_Task details_: Would you please copy every line from the records that contains the word "imaginary"?

_Data supplied_:

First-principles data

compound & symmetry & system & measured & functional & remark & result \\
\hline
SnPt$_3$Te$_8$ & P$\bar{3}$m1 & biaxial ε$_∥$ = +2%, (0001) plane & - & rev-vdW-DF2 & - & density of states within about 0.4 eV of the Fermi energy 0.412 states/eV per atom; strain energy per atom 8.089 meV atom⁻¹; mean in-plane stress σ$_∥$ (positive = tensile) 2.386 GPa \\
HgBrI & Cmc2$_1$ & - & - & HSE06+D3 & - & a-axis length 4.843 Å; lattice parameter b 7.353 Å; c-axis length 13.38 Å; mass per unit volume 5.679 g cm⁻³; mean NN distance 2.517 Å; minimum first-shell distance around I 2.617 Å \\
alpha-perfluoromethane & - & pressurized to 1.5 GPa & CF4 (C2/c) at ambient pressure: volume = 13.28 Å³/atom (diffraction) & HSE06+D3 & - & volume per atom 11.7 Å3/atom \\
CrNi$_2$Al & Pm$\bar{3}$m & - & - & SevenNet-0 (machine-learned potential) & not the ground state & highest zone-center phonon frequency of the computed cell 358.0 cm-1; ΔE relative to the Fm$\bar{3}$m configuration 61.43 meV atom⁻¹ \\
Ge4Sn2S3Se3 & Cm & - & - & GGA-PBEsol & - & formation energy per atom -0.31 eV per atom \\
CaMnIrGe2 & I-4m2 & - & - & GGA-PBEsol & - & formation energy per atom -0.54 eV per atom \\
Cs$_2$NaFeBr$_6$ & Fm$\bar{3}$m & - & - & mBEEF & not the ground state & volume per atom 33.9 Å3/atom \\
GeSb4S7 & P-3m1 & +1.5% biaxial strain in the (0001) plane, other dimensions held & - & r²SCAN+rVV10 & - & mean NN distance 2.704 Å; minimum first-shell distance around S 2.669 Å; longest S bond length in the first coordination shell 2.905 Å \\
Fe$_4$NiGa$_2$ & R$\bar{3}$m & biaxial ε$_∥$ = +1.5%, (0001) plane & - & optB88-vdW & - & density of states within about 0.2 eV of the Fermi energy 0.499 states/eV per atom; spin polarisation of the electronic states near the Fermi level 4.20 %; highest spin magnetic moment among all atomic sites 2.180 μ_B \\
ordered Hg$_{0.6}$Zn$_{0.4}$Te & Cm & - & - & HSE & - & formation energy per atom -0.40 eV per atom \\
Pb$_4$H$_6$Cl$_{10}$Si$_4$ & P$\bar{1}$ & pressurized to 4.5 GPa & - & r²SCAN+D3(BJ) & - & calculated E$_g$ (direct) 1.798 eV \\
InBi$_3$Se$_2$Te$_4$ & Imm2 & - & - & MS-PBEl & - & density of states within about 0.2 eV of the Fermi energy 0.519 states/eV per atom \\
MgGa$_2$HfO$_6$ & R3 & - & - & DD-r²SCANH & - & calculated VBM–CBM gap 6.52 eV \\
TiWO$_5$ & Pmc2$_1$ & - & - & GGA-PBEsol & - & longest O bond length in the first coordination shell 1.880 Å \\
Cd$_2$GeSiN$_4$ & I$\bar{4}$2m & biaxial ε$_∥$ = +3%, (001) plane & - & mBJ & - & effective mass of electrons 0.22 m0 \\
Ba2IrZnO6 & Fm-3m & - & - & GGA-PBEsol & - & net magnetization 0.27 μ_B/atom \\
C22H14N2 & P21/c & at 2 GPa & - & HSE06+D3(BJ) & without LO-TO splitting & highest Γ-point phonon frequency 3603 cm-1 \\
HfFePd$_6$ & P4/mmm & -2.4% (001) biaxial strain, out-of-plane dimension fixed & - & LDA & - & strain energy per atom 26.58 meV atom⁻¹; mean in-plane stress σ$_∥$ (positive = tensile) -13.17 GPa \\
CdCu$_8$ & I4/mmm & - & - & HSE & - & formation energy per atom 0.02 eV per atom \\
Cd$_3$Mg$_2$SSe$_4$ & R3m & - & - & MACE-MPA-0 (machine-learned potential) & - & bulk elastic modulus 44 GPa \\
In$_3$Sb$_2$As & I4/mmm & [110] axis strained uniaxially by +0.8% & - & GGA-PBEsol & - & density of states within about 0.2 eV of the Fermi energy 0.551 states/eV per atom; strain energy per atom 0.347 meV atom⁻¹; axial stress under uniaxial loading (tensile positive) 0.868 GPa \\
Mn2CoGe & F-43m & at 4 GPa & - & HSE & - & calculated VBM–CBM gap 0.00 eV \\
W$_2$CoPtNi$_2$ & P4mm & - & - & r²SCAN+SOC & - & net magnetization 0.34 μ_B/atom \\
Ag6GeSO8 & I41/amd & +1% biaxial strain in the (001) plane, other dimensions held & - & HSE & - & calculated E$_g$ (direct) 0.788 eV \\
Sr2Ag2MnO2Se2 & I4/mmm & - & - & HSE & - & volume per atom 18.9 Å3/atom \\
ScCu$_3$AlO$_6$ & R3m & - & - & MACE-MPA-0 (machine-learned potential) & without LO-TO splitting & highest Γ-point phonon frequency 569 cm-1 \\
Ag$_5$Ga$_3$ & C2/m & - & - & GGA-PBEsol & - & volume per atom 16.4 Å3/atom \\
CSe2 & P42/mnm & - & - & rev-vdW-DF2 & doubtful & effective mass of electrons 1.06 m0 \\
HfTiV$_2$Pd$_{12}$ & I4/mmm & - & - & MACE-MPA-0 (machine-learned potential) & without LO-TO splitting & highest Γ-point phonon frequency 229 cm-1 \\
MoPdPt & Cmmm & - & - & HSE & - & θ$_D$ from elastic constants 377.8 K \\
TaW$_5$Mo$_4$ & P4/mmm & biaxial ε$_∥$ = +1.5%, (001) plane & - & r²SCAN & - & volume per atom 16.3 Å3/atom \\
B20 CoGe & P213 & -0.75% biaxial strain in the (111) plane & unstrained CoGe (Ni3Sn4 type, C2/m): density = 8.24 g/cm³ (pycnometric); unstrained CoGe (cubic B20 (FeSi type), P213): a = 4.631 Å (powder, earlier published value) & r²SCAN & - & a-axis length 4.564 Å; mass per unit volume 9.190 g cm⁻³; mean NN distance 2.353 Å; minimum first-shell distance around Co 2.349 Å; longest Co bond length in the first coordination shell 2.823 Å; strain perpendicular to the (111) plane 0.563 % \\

==

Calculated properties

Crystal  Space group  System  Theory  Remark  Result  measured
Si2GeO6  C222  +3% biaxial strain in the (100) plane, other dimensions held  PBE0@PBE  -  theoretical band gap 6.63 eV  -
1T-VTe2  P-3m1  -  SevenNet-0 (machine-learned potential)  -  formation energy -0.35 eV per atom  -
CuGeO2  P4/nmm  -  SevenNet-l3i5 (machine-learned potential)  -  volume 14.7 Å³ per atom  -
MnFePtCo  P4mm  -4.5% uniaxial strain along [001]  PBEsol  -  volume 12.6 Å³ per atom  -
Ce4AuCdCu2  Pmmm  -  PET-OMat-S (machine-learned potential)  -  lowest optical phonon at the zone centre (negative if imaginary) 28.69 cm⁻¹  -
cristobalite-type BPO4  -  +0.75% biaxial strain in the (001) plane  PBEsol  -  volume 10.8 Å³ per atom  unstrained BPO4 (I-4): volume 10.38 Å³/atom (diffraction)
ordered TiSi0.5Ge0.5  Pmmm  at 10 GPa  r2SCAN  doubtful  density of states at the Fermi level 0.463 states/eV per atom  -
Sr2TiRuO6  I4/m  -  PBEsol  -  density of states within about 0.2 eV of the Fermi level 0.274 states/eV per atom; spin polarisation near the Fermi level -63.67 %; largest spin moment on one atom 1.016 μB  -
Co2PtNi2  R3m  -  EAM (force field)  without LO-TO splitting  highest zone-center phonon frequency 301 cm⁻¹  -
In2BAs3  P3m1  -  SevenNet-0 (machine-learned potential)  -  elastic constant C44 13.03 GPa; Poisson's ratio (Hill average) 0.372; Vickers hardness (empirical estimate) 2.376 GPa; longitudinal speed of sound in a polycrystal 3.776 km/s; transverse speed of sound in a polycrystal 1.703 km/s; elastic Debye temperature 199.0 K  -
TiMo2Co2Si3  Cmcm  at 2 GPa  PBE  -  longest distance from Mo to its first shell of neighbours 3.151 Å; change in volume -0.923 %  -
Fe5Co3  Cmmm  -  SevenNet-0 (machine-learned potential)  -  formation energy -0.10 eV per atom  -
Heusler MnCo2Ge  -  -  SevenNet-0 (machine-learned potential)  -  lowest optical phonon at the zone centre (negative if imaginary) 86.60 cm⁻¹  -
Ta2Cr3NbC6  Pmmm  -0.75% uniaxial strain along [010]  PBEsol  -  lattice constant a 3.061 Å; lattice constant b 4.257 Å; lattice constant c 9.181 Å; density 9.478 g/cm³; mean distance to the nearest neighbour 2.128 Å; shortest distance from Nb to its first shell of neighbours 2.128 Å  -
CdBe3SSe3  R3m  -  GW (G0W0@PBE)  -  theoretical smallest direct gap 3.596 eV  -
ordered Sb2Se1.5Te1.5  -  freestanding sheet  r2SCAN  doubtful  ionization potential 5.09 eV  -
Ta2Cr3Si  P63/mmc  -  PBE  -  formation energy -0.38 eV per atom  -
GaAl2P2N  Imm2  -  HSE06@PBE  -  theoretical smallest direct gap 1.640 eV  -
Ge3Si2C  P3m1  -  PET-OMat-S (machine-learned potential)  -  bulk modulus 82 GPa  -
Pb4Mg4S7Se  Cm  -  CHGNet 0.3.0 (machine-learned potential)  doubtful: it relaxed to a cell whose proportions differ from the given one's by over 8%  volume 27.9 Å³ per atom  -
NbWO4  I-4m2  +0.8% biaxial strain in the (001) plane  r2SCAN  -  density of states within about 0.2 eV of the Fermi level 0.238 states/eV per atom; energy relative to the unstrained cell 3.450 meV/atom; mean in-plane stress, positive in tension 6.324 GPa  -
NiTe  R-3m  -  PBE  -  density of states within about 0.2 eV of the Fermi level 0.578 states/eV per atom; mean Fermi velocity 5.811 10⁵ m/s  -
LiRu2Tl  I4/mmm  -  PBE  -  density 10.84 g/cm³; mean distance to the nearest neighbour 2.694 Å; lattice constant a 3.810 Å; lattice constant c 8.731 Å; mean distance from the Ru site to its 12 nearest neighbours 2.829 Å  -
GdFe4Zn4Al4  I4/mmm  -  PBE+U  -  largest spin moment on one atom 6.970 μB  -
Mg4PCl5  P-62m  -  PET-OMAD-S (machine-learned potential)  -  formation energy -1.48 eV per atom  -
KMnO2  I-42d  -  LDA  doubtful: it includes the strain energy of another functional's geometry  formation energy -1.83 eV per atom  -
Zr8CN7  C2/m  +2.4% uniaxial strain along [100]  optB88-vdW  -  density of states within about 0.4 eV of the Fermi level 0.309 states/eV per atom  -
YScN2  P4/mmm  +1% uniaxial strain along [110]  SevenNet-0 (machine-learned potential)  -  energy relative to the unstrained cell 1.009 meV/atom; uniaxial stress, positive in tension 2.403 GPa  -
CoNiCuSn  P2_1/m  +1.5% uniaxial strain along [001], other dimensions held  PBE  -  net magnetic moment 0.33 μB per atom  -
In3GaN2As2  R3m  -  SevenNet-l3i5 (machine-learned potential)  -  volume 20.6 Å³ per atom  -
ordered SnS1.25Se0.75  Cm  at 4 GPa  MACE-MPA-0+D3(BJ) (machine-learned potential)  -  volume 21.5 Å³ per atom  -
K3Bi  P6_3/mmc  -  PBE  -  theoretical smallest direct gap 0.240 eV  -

_Solution_:
Ce4AuCdCu2  Pmmm  -  PET-OMat-S (machine-learned potential)  -  lowest optical phonon at the zone centre (negative if imaginary) 28.69 cm⁻¹  -
Heusler MnCo2Ge  -  -  SevenNet-0 (machine-learned potential)  -  lowest optical phonon at the zone centre (negative if imaginary) 86.60 cm⁻¹  -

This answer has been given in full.